Activity: The whole listing that follows should be printed again, unchanged.

Source material:
____________________
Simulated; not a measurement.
{"formula": "Ni5Si", "space_group": "Amm2", "property": "plasma frequency and Fermi velocity", "method": {"name": "r²SCAN", "program": "The DFT code and BoltzTraP2 26.3.1", "known_error": "In our tests on 28 metals, its plasma frequencies missed the measured ones by 13% in the median and were mostly too high, most of all in the magnets Fe and FeSn, at 1.7 and 2.6 times the measured."}, "notes": ["BoltzTraP2 interpolated the bands from 545 irreducible k-points. The sums over the Fermi surface are at 300 K, without spin–orbit coupling. The plasma frequency is Drude's, unscreened. All electrons are taken to have one mean free path λ, which isn't calculated. Correlations that make electrons heavier are left out.", "These are the figures of the magnetic order that is given, and can change much with that order.", "The remaining notes are on the crystal's structure and ground state.", "r²SCAN can give a metal moments that are too large, or that the real one lacks, and can choose the wrong order."], "caution": "The crystal's structure or ground state is in some doubt; see the notes after the results.", "structure": {"cell": {"a": 3.98, "b": 2.533, "c": 12.497}, "sites": [["Ni", "2a", 0, 0, 0], ["Ni", "2a", 0, 0, 0.3309], ["Ni", "2a", 0, 0, 0.6642], ["Ni", "2b", 0.5, 0, 0.1198], ["Ni", "2b", 0.5, 0, 0.4452], ["Si", "2b", 0.5, 0, 0.7825]], "relaxed_in": "r²SCAN", "starting_structure": "a calculated one from the Alexandria database"}, "values": {"plasma_frequency_eV": 4.18, "rms_fermi_velocity_1e5_m_per_s": 2.71, "resistivity_times_mean_free_path_1e-16_ohm_m2": 9.04, "lowest_plasma_frequency_eV": 3.47, "highest_plasma_frequency_eV": 4.51, "resistivity_times_mean_free_path_along_best_axis_1e-16_ohm_m2": 7.04, "resistivity_times_mean_free_path_along_worst_axis_1e-16_ohm_m2": 14.2, "spin_polarisation_of_current_percent": 27}, "ground_state": {"method": "r²SCAN", "program": "dft", "energy_above_hull_meV_per_atom": 107, "magnetic_order": "ferromagnetic"}, "notes_on_the_results": {"notes": ["The plasma frequency is 4.51 eV along a, 4.49 along b and 3.47 along c, with a root mean square of 4.18.", "The resistivity times λ is 7.04 × 10⁻¹⁶ Ω m² along b, 8.37 along a and 14.2 along c, with a harmonic mean of 9.04.", "The mean plasma frequency is 3.33 eV for the majority spin and 2.53 eV for the minority spin, which add in squares. In these sums the two spins have 0.18 and 0.78 states per eV and atom, with root-mean-square velocities of 5.00 and 1.81 × 10⁵ m/s. With one relaxation time, the current's spin polarisation is 27%, in favour of the majority spin.", "The remaining notes are on the crystal's structure and ground state.", "Another structure of this formula, one from Alexandria in space group Cmmm, lies 79 meV per atom below the crystal."]}, "run_times": {"this_property": ["r²SCAN single point with band energies, 3 runs (6 atoms, 1,440 k-points, spin-polarised): from 16 s (bands at 320 k-points) to 22 s (bands at 212 k-points) on 16 vCPUs (AMD EPYC), summing to 56 s.", "BoltzTraP2, band interpolation and Boltzmann transport, 2 runs (6 atoms, 16 bands): 10 s (545 irreducible k-points) and 11 s (212 irreducible k-points) on 4 vCPUs (Intel Xeon).", "Together these used 16 vCPU-minutes."]}}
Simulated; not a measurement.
{"formula": "CeMnAl2", "space_group": "Cmcm", "property": "electric field gradients and quadrupole couplings", "method": {"name": "r²SCAN", "program": "dft", "known_error": "In our tests on 74 crystals, none a known magnet or with a U, 83 quadrupole couplings lay typically 10% from the measured ones, but small ones can be far off, and in four salts with nearly degenerate d orbitals Fe's Mössbauer splittings were mostly 1.6 to 3 times too large."}, "notes": ["The gradients are for atoms at rest. Vzz is the tensor's principal value of largest size. A coupling is the size of eQVzz/h, for the isotope's tabulated quadrupole moment Q (Stone, IAEA, INDC(NDS)-0833, 2021).", "Spin–orbit coupling is left out, which can move the gradients at and beside Ce. In our tests it moved some heavy elements' by next to nothing, and Bi's in Bi₂Se₃ by over half.", "The gradients are those of the magnetic state, whose order, uneven filling of the orbitals or slight distortion can give a site a gradient or an asymmetry that the structure's symmetry forbids. Where it makes a site's atoms differ, the largest is given. An NQR line leaves out the hyperfine field of that order, which would split it.", "The remaining notes are on the crystal's structure and ground state.", "r²SCAN leaves the 4f electron of trivalent Ce at the Fermi level, which can make an insulator a metal. A partly filled 4f shell has several states in r²SCAN, and a calculation can end in one that is up to 0.1 eV per atom above the lowest.", "r²SCAN can give a metal moments that are too large, or that the real one lacks, and can choose the wrong order."], "caution": "Some of these results are doubtful; see the notes after them.", "structure": {"cell": {"a": 4.146, "b": 9.147, "c": 7.672}, "sites": [["Ce", "4c", 0, 0.0426, 0.25], ["Mn", "4c", 0, 0.8151, 0.25], ["Al", "8f", 0, 0.3421, 0.0414]], "relaxed_in": "r²SCAN", "starting_structure": "a calculated one from the Alexandria database"}, "values": {"sites": {"Ce": {"Vzz_1e21_V_per_m2": null}, "Mn": {"Vzz_1e21_V_per_m2": 6.85, "asymmetry": 0.46, "isotope": "55Mn", "quadrupole_coupling_size_MHz": 54.7, "highest_NQR_line_MHz": 15.8}, "Al": {"Vzz_1e21_V_per_m2": 1.0, "asymmetry": 0.21, "Vzz_axis": "at 80° to its shortest bond (to Mn)", "isotope": "27Al", "quadrupole_coupling_size_MHz": 3.56, "highest_NQR_line_MHz": 1.06}}}, "ground_state": {"method": "r²SCAN", "program": "dft", "energy_above_hull_meV_per_atom": 39, "magnetic_order": "antiferromagnetic", "kind_of_order_is_decided_in_this_method": false}, "notes_on_the_results": {"notes": ["In 10²¹ V/m², Vzz comes out as +17.1 (asymmetry 0.53) at Ce. That isn't given as a value, since the f shell may be partly filled, and this calculation can't be relied on for which of its orbitals are filled.", "By Löwdin's projections, Al's p orbital along the axis of Vzz holds 0.73 electrons, and the two across it 0.76 each on average. These counts move charge from anions to cations, so they compare only between sites with like neighbours, and to about 0.03 electron. In our tests an imbalance of under 0.2 electron followed the gradient poorly.", "At Mn, a coarser mesh of k-points may change the gradient by up to a quarter, or by 0.04 × 10²¹ V/m² where it is small.", "The remaining notes are on the crystal's structure and ground state.", "The magnetic order is undecided, since the lowest states are too close to rank with confidence."]}, "run_times": {"this_property": ["r²SCAN single point with electric field gradients, 2 runs (8 atoms, spin-polarised): 3.8 min (1,350 k-points) and 5.5 min (2,880 k-points) on 16 vCPUs (Intel Xeon).", "r²SCAN single point (8 atoms, 800 k-points, spin-polarised): 1.7 min on 16 vCPUs (Intel Xeon).", "Together these used 3.0 vCPU-hours."]}}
____________________
Solution:
Simulated; not a measurement.
{"formula": "Ni5Si", "space_group": "Amm2", "property": "plasma frequency and Fermi velocity", "method": {"name": "r²SCAN", "program": "The DFT code and BoltzTraP2 26.3.1", "known_error": "In our tests on 28 metals, its plasma frequencies missed the measured ones by 13% in the median and were mostly too high, most of all in the magnets Fe and FeSn, at 1.7 and 2.6 times the measured."}, "notes": ["BoltzTraP2 interpolated the bands from 545 irreducible k-points. The sums over the Fermi surface are at 300 K, without spin–orbit coupling. The plasma frequency is Drude's, unscreened. All electrons are taken to have one mean free path λ, which isn't calculated. Correlations that make electrons heavier are left out.", "These are the figures of the magnetic order that is given, and can change much with that order.", "The remaining notes are on the crystal's structure and ground state.", "r²SCAN can give a metal moments that are too large, or that the real one lacks, and can choose the wrong order."], "caution": "The crystal's structure or ground state is in some doubt; see the notes after the results.", "structure": {"cell": {"a": 3.98, "b": 2.533, "c": 12.497}, "sites": [["Ni", "2a", 0, 0, 0], ["Ni", "2a", 0, 0, 0.3309], ["Ni", "2a", 0, 0, 0.6642], ["Ni", "2b", 0.5, 0, 0.1198], ["Ni", "2b", 0.5, 0, 0.4452], ["Si", "2b", 0.5, 0, 0.7825]], "relaxed_in": "r²SCAN", "starting_structure": "a calculated one from the Alexandria database"}, "values": {"plasma_frequency_eV": 4.18, "rms_fermi_velocity_1e5_m_per_s": 2.71, "resistivity_times_mean_free_path_1e-16_ohm_m2": 9.04, "lowest_plasma_frequency_eV": 3.47, "highest_plasma_frequency_eV": 4.51, "resistivity_times_mean_free_path_along_best_axis_1e-16_ohm_m2": 7.04, "resistivity_times_mean_free_path_along_worst_axis_1e-16_ohm_m2": 14.2, "spin_polarisation_of_current_percent": 27}, "ground_state": {"method": "r²SCAN", "program": "dft", "energy_above_hull_meV_per_atom": 107, "magnetic_order": "ferromagnetic"}, "notes_on_the_results": {"notes": ["The plasma frequency is 4.51 eV along a, 4.49 along b and 3.47 along c, with a root mean square of 4.18.", "The resistivity times λ is 7.04 × 10⁻¹⁶ Ω m² along b, 8.37 along a and 14.2 along c, with a harmonic mean of 9.04.", "The mean plasma frequency is 3.33 eV for the majority spin and 2.53 eV for the minority spin, which add in squares. In these sums the two spins have 0.18 and 0.78 states per eV and atom, with root-mean-square velocities of 5.00 and 1.81 × 10⁵ m/s. With one relaxation time, the current's spin polarisation is 27%, in favour of the majority spin.", "The remaining notes are on the crystal's structure and ground state.", "Another structure of this formula, one from Alexandria in space group Cmmm, lies 79 meV per atom below the crystal."]}, "run_times": {"this_property": ["r²SCAN single point with band energies, 3 runs (6 atoms, 1,440 k-points, spin-polarised): from 16 s (bands at 320 k-points) to 22 s (bands at 212 k-points) on 16 vCPUs (AMD EPYC), summing to 56 s.", "BoltzTraP2, band interpolation and Boltzmann transport, 2 runs (6 atoms, 16 bands): 10 s (545 irreducible k-points) and 11 s (212 irreducible k-points) on 4 vCPUs (Intel Xeon).", "Together these used 16 vCPU-minutes."]}}
Simulated; not a measurement.
{"formula": "CeMnAl2", "space_group": "Cmcm", "property": "electric field gradients and quadrupole couplings", "method": {"name": "r²SCAN", "program": "dft", "known_error": "In our tests on 74 crystals, none a known magnet or with a U, 83 quadrupole couplings lay typically 10% from the measured ones, but small ones can be far off, and in four salts with nearly degenerate d orbitals Fe's Mössbauer splittings were mostly 1.6 to 3 times too large."}, "notes": ["The gradients are for atoms at rest. Vzz is the tensor's principal value of largest size. A coupling is the size of eQVzz/h, for the isotope's tabulated quadrupole moment Q (Stone, IAEA, INDC(NDS)-0833, 2021).", "Spin–orbit coupling is left out, which can move the gradients at and beside Ce. In our tests it moved some heavy elements' by next to nothing, and Bi's in Bi₂Se₃ by over half.", "The gradients are those of the magnetic state, whose order, uneven filling of the orbitals or slight distortion can give a site a gradient or an asymmetry that the structure's symmetry forbids. Where it makes a site's atoms differ, the largest is given. An NQR line leaves out the hyperfine field of that order, which would split it.", "The remaining notes are on the crystal's structure and ground state.", "r²SCAN leaves the 4f electron of trivalent Ce at the Fermi level, which can make an insulator a metal. A partly filled 4f shell has several states in r²SCAN, and a calculation can end in one that is up to 0.1 eV per atom above the lowest.", "r²SCAN can give a metal moments that are too large, or that the real one lacks, and can choose the wrong order."], "caution": "Some of these results are doubtful; see the notes after them.", "structure": {"cell": {"a": 4.146, "b": 9.147, "c": 7.672}, "sites": [["Ce", "4c", 0, 0.0426, 0.25], ["Mn", "4c", 0, 0.8151, 0.25], ["Al", "8f", 0, 0.3421, 0.0414]], "relaxed_in": "r²SCAN", "starting_structure": "a calculated one from the Alexandria database"}, "values": {"sites": {"Ce": {"Vzz_1e21_V_per_m2": null}, "Mn": {"Vzz_1e21_V_per_m2": 6.85, "asymmetry": 0.46, "isotope": "55Mn", "quadrupole_coupling_size_MHz": 54.7, "highest_NQR_line_MHz": 15.8}, "Al": {"Vzz_1e21_V_per_m2": 1.0, "asymmetry": 0.21, "Vzz_axis": "at 80° to its shortest bond (to Mn)", "isotope": "27Al", "quadrupole_coupling_size_MHz": 3.56, "highest_NQR_line_MHz": 1.06}}}, "ground_state": {"method": "r²SCAN", "program": "dft", "energy_above_hull_meV_per_atom": 39, "magnetic_order": "antiferromagnetic", "kind_of_order_is_decided_in_this_method": false}, "notes_on_the_results": {"notes": ["In 10²¹ V/m², Vzz comes out as +17.1 (asymmetry 0.53) at Ce. That isn't given as a value, since the f shell may be partly filled, and this calculation can't be relied on for which of its orbitals are filled.", "By Löwdin's projections, Al's p orbital along the axis of Vzz holds 0.73 electrons, and the two across it 0.76 each on average. These counts move charge from anions to cations, so they compare only between sites with like neighbours, and to about 0.03 electron. In our tests an imbalance of under 0.2 electron followed the gradient poorly.", "At Mn, a coarser mesh of k-points may change the gradient by up to a quarter, or by 0.04 × 10²¹ V/m² where it is small.", "The remaining notes are on the crystal's structure and ground state.", "The magnetic order is undecided, since the lowest states are too close to rank with confidence."]}, "run_times": {"this_property": ["r²SCAN single point with electric field gradients, 2 runs (8 atoms, spin-polarised): 3.8 min (1,350 k-points) and 5.5 min (2,880 k-points) on 16 vCPUs (Intel Xeon).", "r²SCAN single point (8 atoms, 800 k-points, spin-polarised): 1.7 min on 16 vCPUs (Intel Xeon).", "Together these used 3.0 vCPU-hours."]}}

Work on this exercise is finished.